Every line of the material below that contains the string "atomic" must appear in the answer.
######
Relaxed structures from a DFT study of Ru on Ti's site in Pb2ZrTiO6 (R3m)

They can include metastable forms and reference structures, such as a clean host or a free molecule. Learned potentials proposed many of the starting structures, and made any amorphous part.

A periodic cell (O78Pb26RuTi12Zr13, charge +3, atomic moments summing to 0.9 μB), relaxed in r2SCAN:
130
Lattice="11.4679 -3.3105 4.7477 8.6009 1.6552 -9.4954 2.867 8.2762 9.4954" pbc="T T T"
O 9.948 2.387 -7.495
Ru 8.612 1.658 -6.368
O 9.943 0.807 -5.352
O 7.256 0.894 -5.417
O 15.761 0.78 -5.317
O 12.863 0.851 -5.329
O 8.659 3.199 -5.312
Pb 11.49 3.335 -4.766
Zr 11.499 -0.01 -3.858
Zr 17.18 0.014 -3.868
Zr 8.594 4.991 -3.86
O 12.996 -0.883 -2.871
O 15.69 -0.881 -2.871
O 5.745 1.754 -2.901
O 11.431 1.754 -2.873
O 17.172 1.759 -2.879
O 7.097 4.08 -2.872
O 10.149 4.138 -2.877
O 12.833 4.053 -2.888
O 18.784 -0.819 -2.817
Pb 11.428 6.562 -2.453
Pb 8.574 1.636 -2.444
Pb 14.342 1.672 -2.434
Ti 14.345 -1.648 -1.491
Ti 5.729 3.286 -1.508
Ti 11.454 3.292 -1.497
Ti 17.189 3.311 -1.49
O 2.892 -0.006 -0.553
O 8.628 0.009 -0.586
O 14.372 -0.01 -0.555
O 18.637 2.422 -0.585
O 4.283 2.484 -0.562
O 7.152 2.457 -0.575
O 10.019 2.509 -0.56
O 12.893 2.467 -0.573
O 15.768 2.48 -0.566
O 11.49 4.977 -0.565
O 17.245 4.954 -0.555
O 10.073 7.492 -0.567
O 12.886 7.482 -0.546
Pb 5.703 -0.009 -0.05
Pb 11.447 0.005 -0.031
Pb 17.14 0.031 -0.021
Pb 8.587 4.933 -0.04
Pb 14.335 4.973 -0.04
Zr 2.869 1.642 0.853
Zr 8.585 1.652 0.879
Zr 14.311 1.659 0.885
Zr 11.463 6.588 0.875
Zr 17.226 6.608 0.87
O 11.48 -1.567 1.884
O 7.092 0.719 1.878
O 4.4 0.821 1.88
O 10.106 0.764 1.875
O 12.809 0.78 1.887
O 15.876 0.802 1.859
O 2.869 3.386 1.862
O 8.554 3.417 1.875
O 14.345 3.422 1.88
O 20.092 3.413 1.881
O 9.966 5.71 1.875
O 7.29 5.837 1.875
O 12.996 5.763 1.881
O 15.671 5.785 1.876
O 18.76 5.782 1.898
O 11.432 8.417 1.887
Pb 8.4 8.127 2.239
Pb 14.276 -1.691 2.307
Pb 8.613 -1.597 2.295
Pb 5.69 3.276 2.31
Pb 11.467 3.291 2.305
Pb 17.164 3.265 2.306
Pb 14.482 8.163 2.272
Ti 5.732 0.002 3.246
Ti 14.326 4.957 3.248
Ti 20.039 4.961 3.24
Ti 11.469 -0.01 3.253
Ti 8.601 4.947 3.251
O 10.029 -0.837 4.178
O 12.894 -0.845 4.191
O 5.761 1.645 4.183
O 11.472 1.649 4.179
O 17.216 1.647 4.172
O 4.276 4.1 4.187
O 10.014 4.113 4.188
O 15.776 4.146 4.174
O 7.143 4.174 4.174
O 12.888 4.158 4.182
O 18.641 4.15 4.182
O 8.645 6.644 4.157
O 14.349 6.636 4.167
O 20.181 6.605 4.219
Pb 14.308 1.607 4.708
Pb 8.602 1.662 4.708
Pb 5.698 6.586 4.717
Pb 11.482 6.593 4.728
Pb 17.2 6.603 4.708
Zr 5.748 3.315 5.632
Zr 11.467 3.319 5.613
Zr 17.159 3.281 5.607
Zr 8.55 8.245 5.635
O 10.006 2.353 6.636
O 12.957 2.386 6.623
O 15.671 2.417 6.636
O 7.289 2.467 6.635
O 5.703 5.069 6.63
O 11.451 5.073 6.607
O 17.269 5.052 6.612
O 4.412 7.447 6.639
O 7.115 7.371 6.641
O 10.155 7.449 6.586
O 12.838 7.374 6.605
Pb 11.427 0.181 7.008
Pb 8.566 4.982 7.064
Pb 14.33 4.982 7.059
Ti 14.329 1.638 7.993
Ti 5.708 6.607 8.017
Ti 11.469 6.635 7.987
O 12.874 0.8 8.9
O 14.33 3.29 8.929
O 7.156 5.758 8.925
O 10.023 5.822 8.916
O 12.894 5.775 8.915
O 15.776 5.781 8.902
O 18.668 5.781 8.906
Pb 11.498 3.346 9.454
Zr 14.344 4.963 10.356
O 12.854 4.097 11.396
O 8.509 6.711 11.372
Pb 14.14 4.845 13.981

A periodic cell (O78Pb26RuTi12Zr13, charge +3, atomic moments summing to 0.9 μB), relaxed in r2SCAN:
130
Lattice="11.4679 -3.3105 4.7477 8.6009 1.6552 -9.4954 2.867 8.2762 9.4954" pbc="T T T"
O 9.96 2.386 -7.529
Ru 8.591 1.648 -6.374
O 9.886 0.807 -5.391
O 7.192 0.898 -5.38
O 12.825 0.882 -5.355
O 8.591 3.206 -5.367
O 15.734 0.762 -5.312
Pb 11.527 3.332 -4.782
Zr 11.527 -0.03 -3.868
Zr 17.175 0.006 -3.891
Zr 8.599 5.009 -3.858
O 13.011 -0.864 -2.877
O 15.709 -0.921 -2.884
O 11.395 1.74 -2.891
O 17.155 1.737 -2.881
O 5.695 1.755 -2.894
O 12.839 4.03 -2.906
O 7.115 4.058 -2.88
O 10.142 4.116 -2.906
O 18.777 -0.863 -2.827
Pb 8.615 1.643 -2.455
Pb 11.46 6.589 -2.457
Pb 14.361 1.662 -2.445
Ti 14.358 -1.657 -1.502
Ti 5.734 3.277 -1.511
Ti 11.45 3.291 -1.52
Ti 17.191 3.31 -1.499
O 2.92 -0.001 -0.571
O 8.664 0.008 -0.593
O 14.398 -0.012 -0.57
O 7.14 2.445 -0.569
O 18.624 2.409 -0.586
O 4.267 2.51 -0.588
O 10.011 2.52 -0.572
O 12.88 2.453 -0.585
O 15.757 2.501 -0.583

Relaxed point defects in WMg3Cu4O8 (R-3m)

Each is one defect in a periodic cell, named by the atoms that it adds and removes. Nearby atoms may have rearranged, and its site needn't be the most stable one. Unless it was free, the lattice is the bulk crystal's, which may come from another functional.

W in place of one O atom (Cu24Mg18O47W7, charge +1, atomic moments summing to 0.9 μB), loosely relaxed in r2SCAN:
96
Lattice="3.0656 8.8495 -5.7019 9.1967 1.7699 5.7019 9.1967 -1.7699 -5.7019" pbc="T T T"
Cu 9.203 5.307 -8.549
Cu 12.285 5.281 -8.541
O 15.329 5.37 -6.75
O 10.89 2.745 -6.743
O 12.28 5.169 -6.718
O 9.199 5.335 -6.713
O 13.953 8.025 -6.748
O 16.753 8.007 -6.724
O 10.657 8.109 -6.675
O 7.687 8.17 -6.621
Mg 9.186 3.57 -5.756
Mg 12.326 8.825 -5.761
W 9.136 -1.743 -5.666
Mg 7.668 0.928 -5.671
Mg 10.712 0.893 -5.731
W 6.12 3.582 -5.706
W 12.247 3.565 -5.652
Mg 7.669 6.242 -5.71
Mg 13.813 6.214 -5.693
Mg 16.845 6.204 -5.665
Mg 10.727 6.257 -5.732
Mg 6.009 8.825 -5.747
Mg 18.372 8.845 -5.674
O 9.218 1.811 -4.755
O 10.578 -0.937 -4.672
O 12.306 1.881 -4.717
O 6.13 1.96 -4.672
O 13.743 4.33 -4.68
O 16.905 4.317 -4.688
O 4.688 4.379 -4.69
O 7.539 4.386 -4.687
O 6.084 7.08 -4.711
O 12.289 7.064 -4.686
O 18.384 7.063 -4.687
O 3.053 7.22 -4.655
O 9.223 7.176 -4.68
O 15.327 7.21 -4.664
O 7.759 -0.946 -4.616
O 10.859 4.361 -4.65
Cu 7.272 9.254 -2.974
Cu 10.829 -0.884 -2.868
Cu 12.373 1.64 -2.895
Cu 6.172 1.666 -2.887
Cu 9.292 1.807 -2.922
Cu 7.699 4.447 -2.876
Cu 13.871 4.412 -2.862
Cu 16.782 4.42 -2.871
Cu 1.586 4.474 -2.855
Cu 4.531 4.517 -2.883
Cu 6.074 7.098 -2.882
Cu 12.289 7.052 -2.852
Cu 15.302 7.115 -2.852
Cu 9.134 7.22 -2.857
Cu 13.807 9.718 -2.86
Cu 4.655 -0.775 -2.779
Cu 7.498 -0.809 -2.799
Cu 10.599 4.32 -2.849
Cu 15.278 2.141 -2.697
Cu 11.253 9.28 -2.741
O 12.317 1.63 -1.056
O 18.341 1.62 -1.055
O 6.165 1.692 -1.078
O 9.325 1.743 -1.089
O 4.515 4.528 -1.055
O 16.721 4.518 -1.052
O 2.999 1.734 -1.026
O 7.725 4.494 -1.046
O 10.559 4.489 -1.035
O 13.905 4.507 -1.039
O 9.157 6.926 -1.043
O 15.311 6.977 -1.039
O 12.216 7.078 -1.009
O 10.811 9.783 -0.99
O 13.603 9.796 -1.046
O 15.323 1.823 -0.904
Mg 7.795 2.636 -0.31
Mg 4.538 2.685 -0.309
Mg 6.121 5.379 -0.141
W 12.321 0.004 -0.023
Mg 10.758 2.632 0.004
W 9.191 5.324 0.012
Mg 12.252 5.305 -0.029
Mg 10.708 7.967 0.036
Mg 13.752 7.974 -0.019
W 6.085 0.068 0.097
Mg 13.781 2.681 0.061
O 10.874 0.813 1.028
O 9.129 3.642 0.989
O 12.236 3.563 0.988
O 10.571 6.11 1.046
O 13.678 0.817 1.088
O 7.771 0.873 1.123
O 6.037 3.339 1.132
W 6.134 1.595 1.936
Cu 9.12 3.523 2.821
Cu 12.205 3.521 2.825

W in place of one O atom (Cu24Mg18O47W7, charge +5, atomic moments summing to 0.9 μB), loosely relaxed in r2SCAN:
96
Lattice="3.0656 8.8495 -5.7019 9.1967 1.7699 5.7019 9.1967 -1.7699 -5.7019" pbc="T T T"
Cu 12.211 5.341 -8.657
Cu 13.975 7.78 -8.679
Cu 9.232 5.425 -8.579
Cu 10.638 7.716 -8.509
O 16.975 8.327 -7.045
O 14.058 8.027 -6.873
O 10.901 2.766 -6.762
O 12.33 5.144 -6.819
O 15.356 5.432 -6.781
O 9.249 5.384 -6.743
O 7.812 8.108 -6.72
O 10.692 8.099 -6.688
Mg 12.438 8.803 -5.811
Mg 10.715 0.958 -5.706
W 6.116 3.629 -5.65
Mg 9.201 3.6 -5.747
W 12.276 3.591 -5.709
Mg 7.682 6.187 -5.741
Mg 10.803 6.175 -5.719
Mg 13.881 6.238 -5.719
Mg 16.89 6.172 -5.666
W 9.257 8.773 -5.717
Mg 7.669 1.019 -5.513
O 10.56 -0.984 -4.782
O 12.344 7.071 -4.765
O 2.977 7.237 -4.82
O 15.453 7.315 -4.773
O 9.242 1.857 -4.693
O 12.247 1.94 -4.686
O 16.882 4.311 -4.665
O 10.912 4.389 -4.666
O 13.759 4.353 -4.685
O 4.666 4.495 -4.689
O 7.563 4.454 -4.657
O 18.39 7.119 -4.725
O 9.286 7.163 -4.667
O 6.207 7.313 -4.72
O 7.816 -0.974 -4.632
O 6.099 2.116 -4.488
Cu 7.404 8.666 -3.796
Cu 13.859 9.611 -2.984
Cu 3.046 1.881 -2.856
Cu 9.283 1.852 -2.858
Cu 12.148 1.977 -2.856
Cu 10.641 4.292 -2.857
Cu 1.605 4.364 -2.862
Cu 12.35 6.915 -2.929
Cu 5.947 7.075 -2.877
Cu 15.437 7.177 -2.907
Cu 7.648 4.347 -2.815
Cu 4.587 4.445 -2.842
Cu 13.864 4.413 -2.849
Cu 16.751 4.354 -2.833
Cu 9.266 7.082 -2.838
Cu 11.421 9.01 -2.821
Cu 16.888 9.652 -2.845
Cu 5.964 1.923 -2.658
Cu 15.167 2.092 -2.464
O 10.542 9.915 -1.317
O 13.535 9.773 -1.196
O 18.317 1.676 -1.064
O 12.325 1.751 -1.057
O 12.169 7.067 -1.104
O 9.257 1.715 -1.024
O 3.026 1.792 -1.008
O 7.66 4.399 -0.961
O 4.58 4.464 -0.985
O 10.502 4.487 -1.049
O 13.942 4.56 -1.018
O 16.692 4.568 -1.009
O 9.124 6.893 -1.033
O 15.318 7.042 -1.05
O 6.046 1.686 -0.788
O 15.35 1.952 -0.681
Mg 2.905 -0.03 -0.372
W 12.37 0.063 -0.184
Mg 6.134 5.484 -0.215
Mg 7.785 2.564 -0.101
Mg 13.705 7.98 -0.125
W 18.349 0.087 -0.049
Mg 4.455 2.7 -0.038
Mg 10.743 2.654 0.026
W 9.172 5.279 0.04
Mg 12.238 5.338 -0.039
Mg 10.657 7.953 -0.032
Mg 15.325 0.098 0.156
Mg 13.77 2.763 0.179
O 10.948 0.787 0.905
O 13.653 0.829 1.042
O 9.124 3.619 1.035
O 12.203 3.629 1.02
O 10.544 6.108 1.04
O 7.45 0.885 1.268
O 5.676 2.809 1.704
W 6.042 1.384 2.818
Cu 9.152 3.727 2.853

W in place of one O atom (Cu24Mg18O47W7, charge +7, atomic moments summing to 1 μB), loosely relaxed in r2SCAN:
96
Lattice="3.0656 8.8495 -5.7019 9.1967 1.7699 5.7019 9.1967 -1.7699 -5.7019" pbc="T T T"
Cu 10.641 2.972 -8.5
Cu 12.276 5.304 -8.47
Cu 13.75 7.849 -8.531
O 10.715 8.007 -6.761
O 9.076 5.203 -6.677
O 15.42 5.195 -6.674
O 13.834 7.932 -6.7
O 16.628 8.024 -6.733
O 7.83 8.051 -6.729
O 10.82 2.864 -6.637
O 12.235 5.268 -6.536
Mg 10.559 6.17 -5.96
Mg 13.939 6.104 -5.857
Mg 9.02 3.461 -5.752
Mg 10.701 0.836 -5.695
W 12.27 3.49 -5.677
Mg 7.667 6.204 -5.653
Mg 16.866 6.201 -5.73
W 15.303 8.787 -5.591
Mg 4.735 6.343 -5.448
O 9.084 1.695 -4.89
O 5.981 1.956 -4.755
O 7.762 -0.962 -4.722
O 7.42 4.321 -4.694
O 17.15 4.365 -4.714
O 4.622 4.456 -4.65
O 3.056 7.147 -4.656
O 9.338 7.215 -4.716
O 10.54 -0.995 -4.647
O 12.286 1.965 -4.588
O 15.238 7.131 -4.649
O 18.228 7.143 -4.624
O 6.275 7.161 -4.612
O 13.515 4.515 -4.329
O 11.046 4.394 -4.18
Cu 11.752 8.256 -3.6
Cu 8.936 1.56 -3.073
Cu 7.701 -0.824 -2.903
Cu 15.364 1.625 -2.898
Cu 6.169 1.746 -2.919
Cu 7.601 4.465 -2.884
Cu 16.99 4.586 -2.909
Cu 9.251 7.258 -2.88
Cu 12.278 1.714 -2.791
Cu 14.614 3.818 -2.807
Cu 4.711 4.751 -2.795
O 12.367 6.712 -2.836
Cu 6.229 7.017 -2.799
Cu 18.239 7.012 -2.811
Cu 15.398 7.213 -2.819
Cu 3.088 1.585 -2.706
Cu 10.095 3.464 -2.66
W 12.296 4.972 -2.709
O 9.276 2.03 -1.271
O 18.402 1.536 -1.152
O 10.943 4.716 -1.159
O 6.255 1.628 -1.067
O 15.242 1.748 -1.076
O 16.543 4.523 -1.145
O 7.938 4.556 -1.101
O 13.614 4.601 -1.137
O 9.344 7.035 -1.067
O 12.203 1.558 -0.996
O 15.191 7.004 -1.014
O 10.793 9.744 -1.004
O 13.682 9.729 -1.012
O 3.11 1.794 -0.884
O 4.53 4.626 -0.925
Mg 9.242 0.238 -0.479
W 6.142 0.014 -0.072
Mg 16.771 2.615 -0.14
W 9.311 5.402 -0.084
Mg 15.281 0.005 0.013
Mg 13.735 2.576 -0.001
Mg 4.672 2.653 0.019
Mg 7.771 2.706 -0.026
Mg 6.307 5.262 0.001
W 15.228 5.362 -0.024
Mg 3.067 0.034 0.074
Mg 10.796 2.598 0.061
Mg 10.584 8.119 0.269
Mg 12.259 5.122 0.573
O 9.374 3.752 0.916
O 7.767 0.76 1.005
O 10.701 0.753 0.986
######
### ANSWER TO THIS TASK
A periodic cell (O78Pb26RuTi12Zr13, charge +3, atomic moments summing to 0.9 μB), relaxed in r2SCAN:
A periodic cell (O78Pb26RuTi12Zr13, charge +3, atomic moments summing to 0.9 μB), relaxed in r2SCAN:
W in place of one O atom (Cu24Mg18O47W7, charge +1, atomic moments summing to 0.9 μB), loosely relaxed in r2SCAN:
W in place of one O atom (Cu24Mg18O47W7, charge +5, atomic moments summing to 0.9 μB), loosely relaxed in r2SCAN:
W in place of one O atom (Cu24Mg18O47W7, charge +7, atomic moments summing to 1 μB), loosely relaxed in r2SCAN:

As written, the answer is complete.